It started out like one of those B-grade movies you love when you are about 12 years old. Picture a wide shot with a woman preparing to fill up a glass bowl in the sink of an old building. Everything is normal, calm, and tranquil. The old building has been there in downtown Denver for at least 100 years and the plumbing probably saw its last update about 1920. Then the shot zooms in tighter, focusing more on the glass rose bowl and the sink as the water is turned on, and tighter yet, to the tap, as the water begins to fill and then, something small and unrecognizable plops in the bowl. She notices and holds it up to the light to better see.

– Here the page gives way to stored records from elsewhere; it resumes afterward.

- S2CoTa5 (space group #38): ML-r²SCAN largest magnetic moment from the spin density integrated over an atomic sphere 0.90 μ_B
- TiLaN2 (space group #166): ML-r²SCAN universal elastic anisotropy (AU) 0.149
- Ta2BaO6 (space group #123): ML-r²SCAN minimum lattice thermal conductivity 1.33 W/(m·K)
- MnCaP2O7 (100) surface (space group #2), from the bulk band edges: ML-r2SCAN+U EA 2.53 eV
{"compound": "non-crystalline Ga₀.₅In₀.₂₆Sn₀.₂₄O₁.₆₂", "method": "ML-r2SCAN+rVV10", "remark": "a learned potential made the glass", "mass density [g cm⁻³]": 6.1}
{"compound": "a-B₁₈Si₁₂Ta₇₀", "method": "ML-DFT-r2SCAN", "remark": "a learned potential made the glass", "mass density [g cm⁻³]": 14.2}
{"compound": "non-crystalline Ge₁₆S₂₈Sb₅₁Ti₅", "method": "ML-r2SCAN+rVV10", "remark": "a learned potential made the glass", "mass density [g cm⁻³]": 5.0}
{"compound": "non-crystalline Nb₀.₇₉Ga₀.₂₁O₂.₂₉", "method": "ML-r2SCAN+rVV10", "remark": "a learned potential made the glass", "mass density [g cm⁻³]": 4.3}
{"compound": "amorphous Fe89La11 oxynitride with 50% N", "method": "ML-r2SCAN+rVV10", "remark": "a learned potential made the glass", "mass density [g cm⁻³]": 5.5}
{"compound": "amorphous La52Ti34Sr14 oxide", "method": "ML-r2SCAN+rVV10", "remark": "a learned potential made the glass", "mass density [g cm⁻³]": 5.3}
{"compound": "non-crystalline Zr₀.₅₁Ge₀.₃₆Al₀.₁₃O₁.₉₃₅", "method": "ML-r2SCAN+rVV10", "remark": "a learned potential made the glass", "mass density [g cm⁻³]": 4.8}
{"compound": "non-crystalline Ca₀.₅₂Ge₀.₄₈O₁.₄₈", "method": "ML-r2SCAN+rVV10", "remark": "a learned potential made the glass", "mass density [g cm⁻³]": 3.8}
{"compound": "non-crystalline Ge₃₀Nb₄₂S₂₈", "method": "ML-r2SCAN+rVV10", "remark": "a learned potential made the glass", "mass density [g cm⁻³]": 6.2}
{"compound": "non-crystalline Al₀.₅₁Hf₀.₄₉OxNy (N/(N+O) = 0.14)", "method": "ML-r2SCAN+rVV10", "remark": "a learned potential made the glass", "mass density [g cm⁻³]": 6.9}
{"compound": "non-crystalline Al₀.₈₁La₀.₁₇Ba₀.₀₂O₁.₄₉", "method": "ML-r2SCAN+rVV10", "remark": "a learned potential made the glass", "mass density [g cm⁻³]": 3.9}
{"compound": "silicon aluminum boron oxide glass (Al/(Si+Al+B) = 0.25, B/(Si+Al+B) = 0.06)", "method": "ML-r2SCAN+rVV10", "remark": "a learned potential made the glass", "mass density [g cm⁻³]": 2.3}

What is it? It is moving. Are those claws? That, for sure, is a tail.
Yikes! I think it is a baby alligator.
Immediately that opens up the realm of possibilities in my over-active imagination. How did that get in the tapwater. I’ve heard of ‘gators in the sewers before, but is it warm enough in Denver for them to survive? And that was from the tap — hopefully tap and sewer shouldn’t have any connection. And it’s cold, almost Thanksgiving.
According to this month's Colorado Editor, "Clyde, a lizard who mysteriously appeared in running water from a tap in the Colorado Press Association bathroom, has garnered media attention from the Denver Post and National Public Radio to Channel 7 and Channel 9 News. The lizard, which is approximately 1-1/2 inches in length, is thought to have crawled into the tap rather than being a product of the Denver water system. He now resides at Scales and Tails in Lakewood where they hope to determine his exact identity."
Samantha Johnston, Colorado Press Association's executive director (and my boss), found the little bugger when she was filling up the glass bowl upon returning from a recent trip to Mexico.
I think it gives new meaning to the oft-used admonishment for travelers to, "Whatever you do, don't drink the water."